Iraq's invasion of Kuwait in August 1990 caught the world by surprise.
The question was: What would Saddam Hussein do now?
Threatened with force, would he fight or back down? Baghdad was the only place to get the answers, which is where CBS News Anchor Dan Rather went.
"Reporting from Baghdad, this is Dan Rather."
Rather was there reporting in 1990: "Then Saddam began rounding up foreigners, including Americans, as human shields."
"Late one night we got the news we'd been waiting for," says Rather. "The Iraqi president had agreed to an interview."
It was sometimes testy exchange.
Saddam: "We can conduct a dialogue with the United States on this matter."
Rather: "But would that include the possibility of you withdrawing from Kuwait?"
Saddam: "Kuwait is part of Iraq."
Dr. Sadoun al-Zubaidi was Saddam's translator that night. He says that before the interview, the Iraqi president wanted to know about the American journalist he'd be facing.
"He said this is a tough journalist," says al-Zubaidi. "I said, 'Yes, he's a very tough journalist. He has won the trust of his people by being tough.'"
There were tense moments.
Rather: "President Bush has said that you are equated with Hitler, that you're a bully and a dangerous man."

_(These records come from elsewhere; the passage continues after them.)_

Se 7.088 -16.435 5.585
Se 3.411 -14.415 5.837
Se -0.026 -12.443 5.8

Al in place of one Se atom (Al11Mg15Se29, charge +1), relaxed in r2SCAN+rVV10:
55
Lattice="0 -8.2084 -6.5487 10.663 -6.1563 0 -3.5543 -10.2605 6.5487" pbc="T T T"
Se 5.804 -14.508 -4.018
Se 5.836 -10.092 -3.957
Se 9.389 -16.294 -3.905
Se 9.588 -12.318 -3.939
Se 2.505 -12.219 -3.866
Se 2.285 -8.301 -3.949
Al 7.086 -16.375 -3.156
Al 3.547 -14.293 -3.198
Al -0.069 -8.193 -3.184
Al 7.18 -8.248 -3.218
Al 3.595 -10.221 -3.106
Al -0.035 -4.177 -3.1
Al 3.89 -6.255 -2.834
Se 3.616 -18.574 -1.097
Se 7.078 -12.261 -1.053
Se -0.043 -12.316 -0.995
Se 7.091 -20.557 -0.76
Se 3.55 -14.254 -0.804
Se 0.066 -8.156 -0.791
Se 6.985 -8.09 -0.839
Se 0.002 -16.499 -0.721
Se 7.091 -16.362 -0.733
Se 3.524 -10.021 -0.707
Se 0.027 -4.135 -0.699
Mg 2.541 -16.537 -0.262
Mg -1.352 -18.599 -0.05
Mg 5.313 -6.201 -0.066
Mg 5.909 -22.729 0.008
Mg 2.398 -20.411 -0.004
Mg -1.124 -14.287 0.003
Mg 9.282 -12.343 0.049
Mg 2.208 -12.203 -0.006
Mg -1.087 -10.342 0.038
Mg 6.012 -10.323 0.035
Mg 9.451 -8.079 0.047
Mg 5.799 -18.483 0.054
Mg 5.967 -14.164 0.055
Mg 2.479 -7.691 0.12
Mg 2.526 -4.516 0.119
Se 2.843 -16.414 2.343
Se 5.882 -14.207 2.648
Se 2.294 -12.477 2.583
Se -1.026 -10.313 2.641
Se 6.13 -10.236 2.616
Se -1.25 -6.335 2.636
Se 5.929 -18.644 2.653
Se -1.234 -14.357 2.659
Se 2.281 -8.052 2.694
Al 3.606 -14.323 3.363
Al 0.037 -12.348 3.36
Al 7.13 -12.285 3.383
Al -0.015 -8.245 3.406
Se 7.058 -16.446 5.539
Se 3.387 -14.481 5.758
Se -0.04 -12.498 5.753

Al in place of one Se atom (Al11Mg15Se29, charge +3), relaxed in r2SCAN+rVV10:
55
Lattice="0 -8.2084 -6.5487 10.663 -6.1563 0 -3.5543 -10.2605 6.5487" pbc="T T T"
Al -0.175 -8.213 -4.505
Se 5.597 -14.733 -4.159
Se 9.475 -12.25 -4.026
Se 5.786 -10.116 -3.953
Se 9.361 -16.398 -3.903
Se 2.42 -12.228 -3.902
Se 2.183 -8.243 -3.774
Al 10.643 -10.27 -3.26
Al 7.058 -16.461 -3.234
Al 3.522 -10.227 -3.201
Al 3.387 -14.279 -3.109
Se 7.204 -12.539 -1.209
Al 1.525 -8.043 -1.165
Se -0.026 -12.207 -1.1
Se 3.528 -18.392 -1.022
Se 7.104 -20.406 -0.947
Se 6.995 -8.256 -0.879
Se 7.109 -16.414 -0.828
Se -0.071 -16.312 -0.756
Se 3.352 -6.427 -0.757
Se -0.024 -4.279 -0.841
Se 3.549 -14.239 -0.744
Se 3.399 -10.116 -0.739
Mg 6.106 -10.585 -0.225
Mg -1.181 -6.503 -0.177
Mg 5.827 -6.088 -0.247
Mg 5.907 -22.438 -0.071
Mg 2.361 -20.291 0.002
Mg -1.142 -18.448 0.023
Mg 5.742 -18.445 0.047
Mg 2.427 -16.444 0.004
Mg 5.983 -14.276 0.049
Mg -1.179 -14.102 0.006
Mg 2.127 -12.277 0.077
Mg -1.128 -10.372 0.071
Mg 9.347 -8.449 0.076
Mg 2.36 -4.253 0.089
Mg 4.014 -8.259 1.065
Se 6.016 -10.263 2.399
Se -1.322 -6.34 2.434
Se 2.429 -16.377 2.628
Se -1.272 -14.272 2.594
Se 5.819 -14.315 2.634
Se 2.254 -12.356 2.628
Se 5.869 -18.542 2.65
Se -1.164 -10.259 2.657
Se 2.157 -8.002 2.749
Al 3.531 -18.435 3.248
Al 7.049 -12.331 3.201
Al 3.495 -14.309 3.289
Al -0.055 -12.315 3.325
Al -0.14 -8.198 3.381
Se 3.482 -14.262 5.711
Se -0.068 -12.383 5.745
Se 7.03 -16.504 6.146

Al in place of one Se atom (Al11Mg15Se29, charge +5), loosely relaxed in r2SCAN+rVV10:
55
Lattice="0 -8.2084 -6.5487 10.663 -6.1563 0 -3.5543 -10.2605 6.5487" pbc="T T T"
Se 9.438 -16.247 -3.96
Se 5.831 -14.517 -3.976
Se 2.484 -12.259 -4.008
Se 9.581 -12.284 -3.977
Se 5.915 -10.212 -4.003
Se 2.372 -8.219 -3.908
Al 3.528 -14.351 -3.312
Al 7.099 -16.443 -3.218
Al 3.697 -10.365 -3.176
Al 10.519 -10.258 -3.174
Al 7.156 -8.344 -3.221
Al 3.567 -6.15 -3.236
Al -0.14 -8.133 -3.149
Se 3.499 -18.459 -1.2
Se 0.029 -12.359 -1.22
Se 7.144 -12.31 -1.177
Se 7.073 -20.606 -0.902
Se 3.533 -14.302 -0.913
Se 7.081 -8.222 -0.864
Se 3.575 -6.123 -0.916
Se 7.064 -16.439 -0.818
Se 3.625 -10.3 -0.811
Se -0.013 -4.048 -0.8
Se 0.02 -8.153 -0.733
Mg -1.13 -10.425 -0.201
Mg 5.746 -18.55 -0.144
Mg 5.997 -14.19 -0.099
Mg 2.194 -12.32 -0.053
Mg 6 -22.731 -0.011
Mg 2.468 -20.339 -0.007
Mg 2.877 -16.495 0.019
Mg -1.347 -13.901 -0.003
Mg 9.265 -12.229 0.027
Mg 6.083 -10.444 0.012
Mg 2.475 -8.228 0.01
Mg 9.492 -8.003 -0.022
Mg 2.397 -4.062 -0.005
Mg -1.543 -18.779 0.062
Mg 5.954 -6.154 0.052
Al -0.034 -8.273 2.396
Se 5.867 -18.563 2.497
Se 5.816 -14.336 2.505
Se 2.35 -12.372 2.52
Se -1.171 -10.352 2.456
Se 2.385 -16.415 2.586
Se -1.196 -14.35 2.587
Se 6.108 -10.297 2.562
Se 2.319 -8.181 2.568
Se -1.23 -6.276 2.606
Al 7.069 -12.392 3.229
Al 3.589 -14.232 3.349
Al 0.114 -12.223 3.263
Se 7.101 -16.392 5.368
Se 3.543 -14.324 5.727
Se 0.052 -12.254 5.654

Al in place of one Se atom (Al11Mg15Se29, charge -1), loosely relaxed in r2SCAN+rVV10:
55
Lattice="0 -8.2084 -6.5487 10.663 -6.1563 0 -3.5543 -10.2605 6.5487" pbc="T T T"
Se 2.374 -8.359 -4.081
Se 9.297 -16.324 -4.049
Se 5.827 -14.484 -3.951
Se 9.746 -12.396 -4.022
Se 5.934 -10.171 -3.962
Se 2.523 -12.232 -3.922
Al 7.074 -16.418 -3.217
Al 3.552 -14.256 -3.151
Al 3.633 -10.186 -3.227
Al 0.021 -4.222 -3.182
Al 0.064 -8.343 -3.137
Se 7.216 -12.41 -1.095
Se 3.396 -18.469 -1.043
Se 3.565 -6.207 -1.011
Se 7.115 -20.512 -0.865
Se 7.17 -8.171 -0.874
Se 6.721 -16.431 -0.804
Se 3.355 -14.132 -0.758
Se -0.223 -11.628 -0.805
Se 3.873 -10.279 -0.823
Se -0.061 -4.388 -0.775
Se -0.049 -16.169 -0.69
Al 0.31 -8.998 -0.712
Mg -1.284 -18.435 -0.091
Mg 6.093 -22.762 -0.012
Mg 2.382 -20.426 0.028
Mg 5.62 -18.609 -0.01
Mg 2.438 -16.429 -0.022
Mg 5.805 -14.113 -0.045
Mg -1.155 -13.889 -0.021
Mg 2.131 -11.931 0.034
Mg 6.295 -10.42 -0.022
Mg 9.596 -8.237 -0.027
Mg -1.289 -6.852 -0.01
Mg 5.802 -6.164 0.005
Mg 2.391 -4.316 0.047
Mg 2.636 -8.196 0.187
Mg -1.792 -9.966 0.538
Se 5.9 -18.695 2.565
Se 2.608 -16.409 2.564
Se -1.257 -14.178 2.555
Se 5.877 -14.205 2.555
Se 2.283 -12.46 2.588
Se 6.054 -10.271 2.554
Se -1.196 -6.22 2.595
Se 2.368 -8.013 2.775
Se -1.006 -10.21 2.951
Al 3.609 -18.486 3.283
Al 3.591 -14.355 3.342
Al 7.16 -12.28 3.281
Al 0.022 -12.329 3.402
Al 0.055 -8.099 3.433
Se 7.109 -16.525 5.482
Se 3.61 -14.352 5.756
Se -0.035 -12.401 5.787

Al in place of one Se atom (Al11Mg15Se29, charge -3), relaxed in r2SCAN+rVV10:
55
Lattice="0 -8.2084 -6.5487 10.663 -6.1563 0 -3.5543 -10.2605 6.5487" pbc="T T T"
Se 9.409 -16.339 -3.995
Se 2.628 -12.392 -3.961
Se 5.86 -10.137 -3.956
Se 2.276 -8.524 -4.048
Se 5.929 -14.537 -3.925
Se 9.741 -12.386 -3.943
Al 7.173 -16.467 -3.174
Al 3.598 -14.477 -3.223
Al 3.57 -10.31 -3.192
Al 7.125 -8.225 -3.223
Al 0 -4.176 -3.167
Al 0.094 -8.341 -2.956
Se 3.629 -6.148 -1.091
Se 3.494 -18.484 -1.042
Se -0.001 -12.391 -0.992
Se 7.01 -12.083 -1.028
Se 7.107 -20.485 -0.799
Se 7.057 -16.51 -0.772
Se 3.68 -14.376 -0.81
Se 3.47 -10.222 -0.792
Se 7.1 -8.169 -0.823
Se -0.002 -3.916 -0.772
Se 0.024 -16.445 -0.737
Al -0.402 -8.014 -0.612
Mg -1.278 -18.441 -0.077
Mg 2.221 -7.977 -0.098
Mg 2.369 -20.381 0.011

Saddam: "From which angle has Mr. Bush chosen to compare me with Hitler?"
Rather: "You invaded a weak neighbor who was no threat to you."
Al-Zubaidi recalls after the interview, Saddam said, "This man is not easy but very, very polite."
Rather: "Well, I'll take that."
Saddam lost the war, and he lost Kuwait. But he survived and clung to power for 13 more years.
On the eve of another war with America, CBS News was granted a second exclusive interview. Once again al-Zubaida was at Saddam's side.
Dan: "Do you have, have you had, any connections to al Qaeda and Osama bin Laden?"
Saddam: "We have never had any relationship with Osama bin Laden."
Away from the cameras, Saddam had his own questions, like how had President Bush convinced the public that Iraq had weapons of mass destruction and a link to Sept. 11?
It was clear the Iraqi president was cut off from the outside world and his staff was losing the information war.
"They were not professional in the sense that they could deal with the international press," says al-Zubaida. "His press secretary never held a press conference. ... Incredible isn't it?
"So it all fell, when we had a crisis situation. It all fell on Saddam Hussein himself."
And this time around Saddam bristled at challenging questions.
Rather: "Mr. President, have you been offered asylum anywhere? And would you, under any circumstances, consider going into exile to save your people death and destruction?"
Saddam: "I understand that what motivates Mr. Rather is something to provoke me, and this is an American style of journalism that doesn't please everybody, but it's OK. Despite that, I will answer you. We will die in this country and we will maintain our honor."
In December 2003, U.S. forces found Saddam hiding in a spider hole of a bunker and arrested him. Today, Iraq's national security adviser said he expects Saddam to go on trial by the end of this year.